- [What is needed]: Within the records below, find each line that holds the string "vacancy", then copy it.

Data section below:

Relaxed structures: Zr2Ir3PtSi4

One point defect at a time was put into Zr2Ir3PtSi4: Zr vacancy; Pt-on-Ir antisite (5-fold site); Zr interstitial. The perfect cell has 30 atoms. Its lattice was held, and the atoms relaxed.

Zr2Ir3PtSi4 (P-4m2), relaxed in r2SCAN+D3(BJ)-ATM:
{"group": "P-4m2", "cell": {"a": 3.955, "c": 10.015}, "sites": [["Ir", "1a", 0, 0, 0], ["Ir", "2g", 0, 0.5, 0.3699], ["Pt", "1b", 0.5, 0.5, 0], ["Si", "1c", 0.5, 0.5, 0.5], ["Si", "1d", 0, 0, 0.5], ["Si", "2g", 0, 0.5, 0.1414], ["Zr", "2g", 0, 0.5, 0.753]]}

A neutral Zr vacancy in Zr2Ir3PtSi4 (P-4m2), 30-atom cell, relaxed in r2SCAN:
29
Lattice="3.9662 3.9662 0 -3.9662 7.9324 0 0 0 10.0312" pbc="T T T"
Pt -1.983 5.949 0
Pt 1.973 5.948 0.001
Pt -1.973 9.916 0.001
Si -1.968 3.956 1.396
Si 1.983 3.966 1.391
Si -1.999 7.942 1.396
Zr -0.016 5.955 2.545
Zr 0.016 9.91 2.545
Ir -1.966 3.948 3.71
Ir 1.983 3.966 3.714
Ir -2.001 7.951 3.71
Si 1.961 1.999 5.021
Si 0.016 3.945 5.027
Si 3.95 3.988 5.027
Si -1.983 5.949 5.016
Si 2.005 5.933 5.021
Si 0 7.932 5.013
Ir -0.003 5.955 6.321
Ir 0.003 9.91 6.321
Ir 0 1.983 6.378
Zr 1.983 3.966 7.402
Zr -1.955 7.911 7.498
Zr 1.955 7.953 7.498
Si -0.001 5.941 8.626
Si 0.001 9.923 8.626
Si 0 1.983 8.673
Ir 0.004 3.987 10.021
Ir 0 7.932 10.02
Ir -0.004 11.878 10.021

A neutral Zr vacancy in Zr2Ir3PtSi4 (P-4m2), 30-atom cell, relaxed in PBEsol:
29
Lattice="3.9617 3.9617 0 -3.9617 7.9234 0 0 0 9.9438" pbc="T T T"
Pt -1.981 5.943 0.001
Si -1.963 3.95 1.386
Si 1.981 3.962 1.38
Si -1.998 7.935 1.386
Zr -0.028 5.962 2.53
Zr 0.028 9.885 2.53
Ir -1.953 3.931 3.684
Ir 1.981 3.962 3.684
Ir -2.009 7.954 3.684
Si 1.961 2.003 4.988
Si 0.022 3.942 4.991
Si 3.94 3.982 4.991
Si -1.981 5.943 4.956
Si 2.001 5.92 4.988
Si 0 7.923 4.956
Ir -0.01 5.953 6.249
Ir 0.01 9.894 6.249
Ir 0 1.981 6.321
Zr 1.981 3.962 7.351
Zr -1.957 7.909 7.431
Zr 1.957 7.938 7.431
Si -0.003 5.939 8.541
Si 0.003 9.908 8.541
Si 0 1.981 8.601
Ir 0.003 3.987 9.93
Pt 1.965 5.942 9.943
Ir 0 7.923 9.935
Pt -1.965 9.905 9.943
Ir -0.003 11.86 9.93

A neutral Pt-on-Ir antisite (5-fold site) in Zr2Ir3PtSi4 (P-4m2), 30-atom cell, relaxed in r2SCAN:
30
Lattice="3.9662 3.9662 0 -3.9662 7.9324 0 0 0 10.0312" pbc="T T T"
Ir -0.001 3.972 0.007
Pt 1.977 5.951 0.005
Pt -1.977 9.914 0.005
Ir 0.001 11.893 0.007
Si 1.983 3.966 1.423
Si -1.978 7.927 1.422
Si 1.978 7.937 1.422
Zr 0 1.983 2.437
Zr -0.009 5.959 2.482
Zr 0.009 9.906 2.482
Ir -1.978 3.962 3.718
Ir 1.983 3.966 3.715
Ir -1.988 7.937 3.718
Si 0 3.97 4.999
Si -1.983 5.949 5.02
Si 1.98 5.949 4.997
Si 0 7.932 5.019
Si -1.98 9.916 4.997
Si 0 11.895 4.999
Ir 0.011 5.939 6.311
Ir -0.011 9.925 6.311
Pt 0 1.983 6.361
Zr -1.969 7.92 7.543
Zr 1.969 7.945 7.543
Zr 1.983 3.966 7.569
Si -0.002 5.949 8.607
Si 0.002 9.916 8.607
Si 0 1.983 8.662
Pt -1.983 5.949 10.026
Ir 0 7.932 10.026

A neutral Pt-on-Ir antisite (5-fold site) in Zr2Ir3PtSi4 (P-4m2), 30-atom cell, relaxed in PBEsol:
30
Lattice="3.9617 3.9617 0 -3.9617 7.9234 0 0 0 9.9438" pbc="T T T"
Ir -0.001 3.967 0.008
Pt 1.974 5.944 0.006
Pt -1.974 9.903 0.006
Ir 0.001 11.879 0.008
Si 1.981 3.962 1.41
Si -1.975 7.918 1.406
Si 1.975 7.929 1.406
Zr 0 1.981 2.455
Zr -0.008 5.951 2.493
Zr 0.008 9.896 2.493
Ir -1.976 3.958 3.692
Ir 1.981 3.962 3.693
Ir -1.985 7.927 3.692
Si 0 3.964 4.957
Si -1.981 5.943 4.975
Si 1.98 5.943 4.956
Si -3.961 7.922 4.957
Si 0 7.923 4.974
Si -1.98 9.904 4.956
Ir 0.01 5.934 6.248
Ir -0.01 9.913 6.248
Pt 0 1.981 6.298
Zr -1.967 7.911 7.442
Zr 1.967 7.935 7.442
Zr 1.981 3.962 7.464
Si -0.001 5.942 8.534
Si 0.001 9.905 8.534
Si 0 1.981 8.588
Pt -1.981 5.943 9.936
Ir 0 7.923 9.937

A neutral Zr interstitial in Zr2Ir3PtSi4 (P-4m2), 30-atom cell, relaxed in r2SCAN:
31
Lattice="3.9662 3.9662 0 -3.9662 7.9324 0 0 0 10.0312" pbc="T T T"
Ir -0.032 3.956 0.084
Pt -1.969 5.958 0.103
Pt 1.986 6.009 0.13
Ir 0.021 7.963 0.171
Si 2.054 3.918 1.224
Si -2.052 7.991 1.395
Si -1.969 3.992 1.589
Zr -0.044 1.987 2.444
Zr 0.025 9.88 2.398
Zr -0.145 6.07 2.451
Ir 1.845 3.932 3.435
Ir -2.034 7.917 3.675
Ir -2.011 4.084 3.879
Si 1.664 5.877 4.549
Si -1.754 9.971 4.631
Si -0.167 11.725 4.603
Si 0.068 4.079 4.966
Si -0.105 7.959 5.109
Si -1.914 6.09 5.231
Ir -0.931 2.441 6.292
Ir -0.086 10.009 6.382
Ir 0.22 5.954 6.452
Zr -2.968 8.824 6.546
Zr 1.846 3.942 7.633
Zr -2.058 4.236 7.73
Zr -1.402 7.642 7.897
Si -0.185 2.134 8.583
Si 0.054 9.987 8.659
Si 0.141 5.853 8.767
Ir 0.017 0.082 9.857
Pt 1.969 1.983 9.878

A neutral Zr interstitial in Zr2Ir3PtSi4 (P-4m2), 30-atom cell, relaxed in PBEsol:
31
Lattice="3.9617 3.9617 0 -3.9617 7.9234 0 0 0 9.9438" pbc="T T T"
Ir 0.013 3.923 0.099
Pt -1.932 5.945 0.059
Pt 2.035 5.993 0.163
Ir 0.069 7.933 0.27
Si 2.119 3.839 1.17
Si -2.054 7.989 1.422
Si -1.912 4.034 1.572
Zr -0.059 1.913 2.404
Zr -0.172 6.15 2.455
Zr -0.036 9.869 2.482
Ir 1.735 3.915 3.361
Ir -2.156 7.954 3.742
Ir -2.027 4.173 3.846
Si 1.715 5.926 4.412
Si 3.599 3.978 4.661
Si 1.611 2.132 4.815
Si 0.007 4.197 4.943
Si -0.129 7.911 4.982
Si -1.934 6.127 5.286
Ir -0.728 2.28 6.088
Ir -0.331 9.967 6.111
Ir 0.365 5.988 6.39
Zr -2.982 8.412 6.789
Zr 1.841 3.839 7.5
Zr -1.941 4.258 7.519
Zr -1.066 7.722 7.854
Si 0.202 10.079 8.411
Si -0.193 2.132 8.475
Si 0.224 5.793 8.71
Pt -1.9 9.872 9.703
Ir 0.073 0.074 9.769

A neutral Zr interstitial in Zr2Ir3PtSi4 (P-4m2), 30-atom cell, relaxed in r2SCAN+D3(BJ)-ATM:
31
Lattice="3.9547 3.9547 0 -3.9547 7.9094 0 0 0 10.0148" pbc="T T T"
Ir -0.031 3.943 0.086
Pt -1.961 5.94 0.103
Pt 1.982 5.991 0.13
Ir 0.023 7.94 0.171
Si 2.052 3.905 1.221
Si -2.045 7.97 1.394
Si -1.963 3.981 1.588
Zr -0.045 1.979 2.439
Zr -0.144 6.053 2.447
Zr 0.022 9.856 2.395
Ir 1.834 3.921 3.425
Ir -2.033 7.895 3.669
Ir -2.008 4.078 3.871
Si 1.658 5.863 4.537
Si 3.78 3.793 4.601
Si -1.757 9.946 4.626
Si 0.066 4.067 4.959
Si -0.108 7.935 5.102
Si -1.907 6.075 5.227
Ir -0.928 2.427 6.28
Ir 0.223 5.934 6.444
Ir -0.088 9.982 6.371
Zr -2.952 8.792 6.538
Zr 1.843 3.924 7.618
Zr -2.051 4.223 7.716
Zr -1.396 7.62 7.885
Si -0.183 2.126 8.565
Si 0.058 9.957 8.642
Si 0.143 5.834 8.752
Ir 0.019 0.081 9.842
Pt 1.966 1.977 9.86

End of Data section.

- [Exercise answer]:
One point defect at a time was put into Zr2Ir3PtSi4: Zr vacancy; Pt-on-Ir antisite (5-fold site); Zr interstitial. The perfect cell has 30 atoms. Its lattice was held, and the atoms relaxed.
A neutral Zr vacancy in Zr2Ir3PtSi4 (P-4m2), 30-atom cell, relaxed in r2SCAN:
A neutral Zr vacancy in Zr2Ir3PtSi4 (P-4m2), 30-atom cell, relaxed in PBEsol:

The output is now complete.